**WORK TASK**
The answer should contain every record below, output exactly.

**EXERCISE MATERIALS**
· · · · ·
DFT results

| Formula | Symmetry | Case | Theory | Remark | Result | experiment |
|---|---|---|---|---|---|---|
| rutile WO2 | P42/mnm | - | PET-OMAD-S (machine-learned potential) | - | V/N 11.0 Å^3/atom | WO2 (P21/c): volume = 11.09 Å³/atom (diffraction) |
| Pt9GaSn2 | P-3m1 | - | DFT (r2SCAN) | doubtful: it includes the strain energy of another functional's geometry | excess enthalpy over a mechanical mixture of Pm-3m Pt3Ga and Pm-3m Pt3Sn -3.277 meV/atom | - |
| Si3Ge2Sn | P3m1, #156 | neutral Si_Sn, 24-atom supercell, referenced to the pure elements | DFT-PBEsol | - | formation energy -0.35 eV | - |
| Zn4Sn3GeO12 | Cm, #8 | - | DFT-PBE | - | average distance between Ge and its 4 nearest neighbours 1.775 angstrom; average distance between Sn and its 4 nearest neighbours 1.961 angstrom | - |
| alpha-SnO | - | two-dimensional crystal, 2 monolayers | rev-vdW-DF2 | - | mean nearest-neighbour distance 2.244 angstrom; separation of the outermost nuclei along the surface normal 7.259 angstrom; average interlayer distance d 4.906 angstrom | - |
| CdMgS2(11-20) | P3m1, #156 | film thickness 8.2 Å | DFT-PBEsol | - | surface energy per unit area 0.48 J/m2 | - |
| HfTiGe2Si2(110) | F222, #22 | film thickness 4.3 Å | DFT-PBEsol | - | vacuum work function 4.14 eV | - |
| HfTiSi2(100) | Pmn21, #31 | film thickness 7.4 Å | DFT-PBEsol | - | surface energy per unit area 2.13 J/m2 | - |
| CrFeB2(010) | Pmc21, #26 | film thickness 8.1 Å | DFT-PBEsol | - | surface energy per unit area 3.67 J/m2 | - |
| Pt4Ni3 | Cm, #8 | Ag_Ni (site 2 of 3), doped with 8.33% silver | DFT-PBEsol | - | unit cell dimension a 11.51 angstrom; lattice parameter b 2.700 angstrom; c 6.510 angstrom; average distance from the dopant site to its 12 nearest neighbors 2.703 angstrom; relative change in mean atomic volume 1.550 % | - |
| GeSSe | P2/m, #10 | two-dimensional crystal, 1L | PBE+D3 | - | electron affinity (EA) 5.52 eV | - |
| LaLuY2N3F3 | Pm, #6 | - | DFT-PBE | - | V/N 15.7 Å^3/atom | - |
| Sc3In2N5 | I4/mmm, #139 | - | PET-MAD-S 1.6 (machine-learned potential) | - | V/N 11.9 Å^3/atom | - |
| Mo2ReS3Se3 | Cm, #8 | - | r²SCAN+D3(BJ) | - | V/N 19.3 Å^3/atom | - |
| CdZnS2 | P3m1, #156 | neutral Va_S (next to 3 Cd and 1 Zn), cell size N_atoms = 36 | DFT-PBEsol | - | average outward displacement of the defect's nearest neighbors -0.282 angstrom; greatest distance moved by any host atom 0.575 angstrom | - |
| LiSb | P4/mmm, #123 | Au_Li, 1 in every 16 substituted | DFT (r2SCAN) | doubtful | DOS within ~0.4 eV of E_F 0.339 states/eV per atom | - |
| NbMoCo2Si2 | Pmn21, #31 | - | DFT (r2SCAN) | - | theoretical band gap E_g 0.00 eV | - |
| Al4AsPSb2 | Pm | - | DFT-PBE | - | average distance between As and its 4 nearest neighbours 2.502 angstrom; average distance between P and its 4 nearest neighbours 2.432 angstrom | - |
| ScAgP2S6 | P-31c, #163 | two-dimensional crystal, 1L | rev-vdW-DF2 | - | valence band maximum below the vacuum level 6.38 eV | - |
| TaNbC | P2/m, #10 | O_C (next to 4 Nb and 2 Ta), 1 in every 8 substituted | vdW-DF-cx | - | DOS within ~0.4 eV of E_F 0.378 states/eV per atom | - |
| VTaAs2Br2 | - | two-dimensional crystal | optB86b-vdW | - | total magnetic moment per atom 0.19 μ_B/atom | - |
| YSi2TaO8 | I-4m2 | neutral Si vacancy (site 1 of 2), 36-atom cell | DFT (r2SCAN) | - | average outward displacement of the defect's nearest neighbors 0.097 angstrom; greatest distance moved by any host atom 0.282 angstrom | - |
| wurtzite ZnS(11-20) | - | film thickness 7.7 Å | HSE06@PBE | - | theoretical E_g (direct) 3.752 eV | bulk ZnS (2H, P63mc): band gap = 3.91 eV (2 K, gap at Gamma) |
| Ba3Au2 | R-3, #148 | neutral C_i, 30-atom supercell, Ba-rich conditions | PET-MAD-S 1.6 (machine-learned potential) | - | formation energy 1.54 eV | - |
| TiO2-II(010) | Pbcn, #60 | film thickness 11.0 Å | revPBE | - | theoretical E_g (direct) 2.712 eV | bulk TiO2 (anatase, I41/amd): smallest direct gap = 3.98 eV (experiment quoted from earlier work) |
| CoPdSi2(100) | P21, #4 | film thickness 13.8 Å | DFT-PBEsol | - | vacuum work function 4.74 eV | - |
| YTaSe5S | Pm, #6 | - | r²SCAN+D3(BJ) | - | formation energy per atom -1.03 eV per atom | - |
| Cs2AgYCl6 | I4/mmm, #139 | Te_Cl, 1 in every 18 substituted | HSE06@PBE | - | theoretical maximum bandgap in the neighbourhood of the Fermi energy 2.596 eV; theoretical occupied-unoccupied gap 1.083 eV; total magnetic moment per cell 1 Bohr magnetons; largest local spin magnetic moment μ_spin 0.336 Bohr magnetons | - |
| ZrSnS4 | P2/m, #10 | - | PBE+D3(BJ) | - | bulk modulus B_0 35 GPa | - |
| SrCu2O3 | Pmmn, #59 | N_O (6-fold site), doped with 8.33% nitrogen | DFT-PBE | - | DOS within ~0.4 eV of E_F 0.347 states/eV per atom | - |
| Ga2Al3As3Sb2 | Cm, #8 | - | DFT-PBE | - | hole effective mass (harmonic mean over directions) 0.302 m0; G_Hill 34.38 GPa; Young's modulus E in the Hill approximation 85.59 GPa | - |
| In2GaN3 | Cmc21, #36 | - | GFN1-xTB (tight binding) | - | V/N 15.7 Å^3/atom | - |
· · · · ·
**RESULT BELOW**
DFT results

| Formula | Symmetry | Case | Theory | Remark | Result | experiment |
|---|---|---|---|---|---|---|
| rutile WO2 | P42/mnm | - | PET-OMAD-S (machine-learned potential) | - | V/N 11.0 Å^3/atom | WO2 (P21/c): volume = 11.09 Å³/atom (diffraction) |
| Pt9GaSn2 | P-3m1 | - | DFT (r2SCAN) | doubtful: it includes the strain energy of another functional's geometry | excess enthalpy over a mechanical mixture of Pm-3m Pt3Ga and Pm-3m Pt3Sn -3.277 meV/atom | - |
| Si3Ge2Sn | P3m1, #156 | neutral Si_Sn, 24-atom supercell, referenced to the pure elements | DFT-PBEsol | - | formation energy -0.35 eV | - |
| Zn4Sn3GeO12 | Cm, #8 | - | DFT-PBE | - | average distance between Ge and its 4 nearest neighbours 1.775 angstrom; average distance between Sn and its 4 nearest neighbours 1.961 angstrom | - |
| alpha-SnO | - | two-dimensional crystal, 2 monolayers | rev-vdW-DF2 | - | mean nearest-neighbour distance 2.244 angstrom; separation of the outermost nuclei along the surface normal 7.259 angstrom; average interlayer distance d 4.906 angstrom | - |
| CdMgS2(11-20) | P3m1, #156 | film thickness 8.2 Å | DFT-PBEsol | - | surface energy per unit area 0.48 J/m2 | - |
| HfTiGe2Si2(110) | F222, #22 | film thickness 4.3 Å | DFT-PBEsol | - | vacuum work function 4.14 eV | - |
| HfTiSi2(100) | Pmn21, #31 | film thickness 7.4 Å | DFT-PBEsol | - | surface energy per unit area 2.13 J/m2 | - |
| CrFeB2(010) | Pmc21, #26 | film thickness 8.1 Å | DFT-PBEsol | - | surface energy per unit area 3.67 J/m2 | - |
| Pt4Ni3 | Cm, #8 | Ag_Ni (site 2 of 3), doped with 8.33% silver | DFT-PBEsol | - | unit cell dimension a 11.51 angstrom; lattice parameter b 2.700 angstrom; c 6.510 angstrom; average distance from the dopant site to its 12 nearest neighbors 2.703 angstrom; relative change in mean atomic volume 1.550 % | - |
| GeSSe | P2/m, #10 | two-dimensional crystal, 1L | PBE+D3 | - | electron affinity (EA) 5.52 eV | - |
| LaLuY2N3F3 | Pm, #6 | - | DFT-PBE | - | V/N 15.7 Å^3/atom | - |
| Sc3In2N5 | I4/mmm, #139 | - | PET-MAD-S 1.6 (machine-learned potential) | - | V/N 11.9 Å^3/atom | - |
| Mo2ReS3Se3 | Cm, #8 | - | r²SCAN+D3(BJ) | - | V/N 19.3 Å^3/atom | - |
| CdZnS2 | P3m1, #156 | neutral Va_S (next to 3 Cd and 1 Zn), cell size N_atoms = 36 | DFT-PBEsol | - | average outward displacement of the defect's nearest neighbors -0.282 angstrom; greatest distance moved by any host atom 0.575 angstrom | - |
| LiSb | P4/mmm, #123 | Au_Li, 1 in every 16 substituted | DFT (r2SCAN) | doubtful | DOS within ~0.4 eV of E_F 0.339 states/eV per atom | - |
| NbMoCo2Si2 | Pmn21, #31 | - | DFT (r2SCAN) | - | theoretical band gap E_g 0.00 eV | - |
| Al4AsPSb2 | Pm | - | DFT-PBE | - | average distance between As and its 4 nearest neighbours 2.502 angstrom; average distance between P and its 4 nearest neighbours 2.432 angstrom | - |
| ScAgP2S6 | P-31c, #163 | two-dimensional crystal, 1L | rev-vdW-DF2 | - | valence band maximum below the vacuum level 6.38 eV | - |
| TaNbC | P2/m, #10 | O_C (next to 4 Nb and 2 Ta), 1 in every 8 substituted | vdW-DF-cx | - | DOS within ~0.4 eV of E_F 0.378 states/eV per atom | - |
| VTaAs2Br2 | - | two-dimensional crystal | optB86b-vdW | - | total magnetic moment per atom 0.19 μ_B/atom | - |
| YSi2TaO8 | I-4m2 | neutral Si vacancy (site 1 of 2), 36-atom cell | DFT (r2SCAN) | - | average outward displacement of the defect's nearest neighbors 0.097 angstrom; greatest distance moved by any host atom 0.282 angstrom | - |
| wurtzite ZnS(11-20) | - | film thickness 7.7 Å | HSE06@PBE | - | theoretical E_g (direct) 3.752 eV | bulk ZnS (2H, P63mc): band gap = 3.91 eV (2 K, gap at Gamma) |
| Ba3Au2 | R-3, #148 | neutral C_i, 30-atom supercell, Ba-rich conditions | PET-MAD-S 1.6 (machine-learned potential) | - | formation energy 1.54 eV | - |
| TiO2-II(010) | Pbcn, #60 | film thickness 11.0 Å | revPBE | - | theoretical E_g (direct) 2.712 eV | bulk TiO2 (anatase, I41/amd): smallest direct gap = 3.98 eV (experiment quoted from earlier work) |
| CoPdSi2(100) | P21, #4 | film thickness 13.8 Å | DFT-PBEsol | - | vacuum work function 4.74 eV | - |
| YTaSe5S | Pm, #6 | - | r²SCAN+D3(BJ) | - | formation energy per atom -1.03 eV per atom | - |
| Cs2AgYCl6 | I4/mmm, #139 | Te_Cl, 1 in every 18 substituted | HSE06@PBE | - | theoretical maximum bandgap in the neighbourhood of the Fermi energy 2.596 eV; theoretical occupied-unoccupied gap 1.083 eV; total magnetic moment per cell 1 Bohr magnetons; largest local spin magnetic moment μ_spin 0.336 Bohr magnetons | - |
| ZrSnS4 | P2/m, #10 | - | PBE+D3(BJ) | - | bulk modulus B_0 35 GPa | - |
| SrCu2O3 | Pmmn, #59 | N_O (6-fold site), doped with 8.33% nitrogen | DFT-PBE | - | DOS within ~0.4 eV of E_F 0.347 states/eV per atom | - |
| Ga2Al3As3Sb2 | Cm, #8 | - | DFT-PBE | - | hole effective mass (harmonic mean over directions) 0.302 m0; G_Hill 34.38 GPa; Young's modulus E in the Hill approximation 85.59 GPa | - |
| In2GaN3 | Cmc21, #36 | - | GFN1-xTB (tight binding) | - | V/N 15.7 Å^3/atom | - |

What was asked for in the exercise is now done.